There is little doubt in my mind or any reasonable person’s mind that a properly negotiated transatlantic trade agreement is worth pursuing – if and when the terms are right.

Apple and Google don’t care

But that time is hardly now. As the current legal troubles of two of today’s foremost U.S. corporate icons underscore, U.S. corporations have very little appreciation of the customs of the European market and of European societies.

All these titans of American business actually care about is to take the money they can milk out of European consumers – and run.

Forget all the silly recitations about chickens, etc., with which TTIP’s faithful boosters try to belittle European citizens’ very legitimate concerns. The ruthless and callously selfish stance of Apple, Google, Facebook and Amazon speak a clear enough language.

These are not companies that care about Europe. What they care about is carrying a big stick – and swinging it at anybody who dares to stand in their way.
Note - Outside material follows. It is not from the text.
At the DFT-r2SCAN level, Be2MgS3 (Cc, monoclinic) shows a strongest Raman line of 301 cm-1, a strongest Raman line percent of area of 34, a strongest Raman line efficiency of 52 ×10⁻⁹ per cm per sr, a total Raman efficiency of 150 ×10⁻⁹ per cm per sr and a mean electronic permittivity of 4.55.

At the DFT-r2SCAN level, sodium tetrahydroxidozincate (P21/c, monoclinic) shows a strongest Raman line of 3626 cm-1, a strongest Raman line percent of area of 22, a strongest Raman line efficiency of 61 ×10⁻⁹ per cm per sr, a total Raman efficiency of 280 ×10⁻⁹ per cm per sr and a mean electronic permittivity of 2.50.

At the DFT-r2SCAN level, Zr3Ba4O10 (I4/mmm, tetragonal) shows a strongest Raman line of 557 cm-1, a strongest Raman line percent of area of 24, a strongest Raman line efficiency of 32 ×10⁻⁹ per cm per sr, a total Raman efficiency of 130 ×10⁻⁹ per cm per sr and a mean electronic permittivity of 4.32.

At the DFT-r2SCAN level, SmBS3 (Pna21, orthorhombic) shows a strongest Raman line of 429 cm-1, a strongest Raman line percent of area of 10, a strongest Raman line efficiency of 150 ×10⁻⁹ per cm per sr, a total Raman efficiency of 1500 ×10⁻⁹ per cm per sr and a mean electronic permittivity of 6.22.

That is hardly an enticement for any clear-headed European to make common cause with a corporatist democracy à la the United States, where corporations, due to the inner workings of the campaign finance system, have the upper hand on all political matters.

Not a trade debate – but a civilizational battle

Consider what’s at stake. At the core of the negotiating process are matters far larger than just another trade-expanding agreement. As a matter of fact, the TTIP – in its current, very ambitious scope – will decide on key civilizational questions for both Europe and the United States.

And it is on this front that the two transatlantic partners really don’t see eye to eye. In fact, they have very different visions of the future in mind.

In the United States, the privacy rights of citizens, despite all the advertising and grand speechifying on that subject matter, count for very little.

The opposite is the case in Europe, largely due to the twin experiences of Nazism and Communism. Privacy matters a great deal there.

When Mark Zuckerberg wants it to be known that he truly, deeply cares about human relationships, you know you are in deep trouble. Let’s not forget that he founded Facebook because he couldn’t get a date.

Don’t ask me to trust you (again); just show me

Simply put, it is not credible for Europeans to sign a far-reaching transatlantic trade deal until these corporate issues are ironed out.

At this stage, and with the quite sad and disappointing track record the dominant U.S. corporations of our time have built up in Europe, it is a matter of confidence building, not of trusting.

Getting that confidence rebuilt will take a lot of effort – and hence time.

In short, Europeans would be well-advised to take certain actions when true goodwill has been established and when the evidence is in, but not before.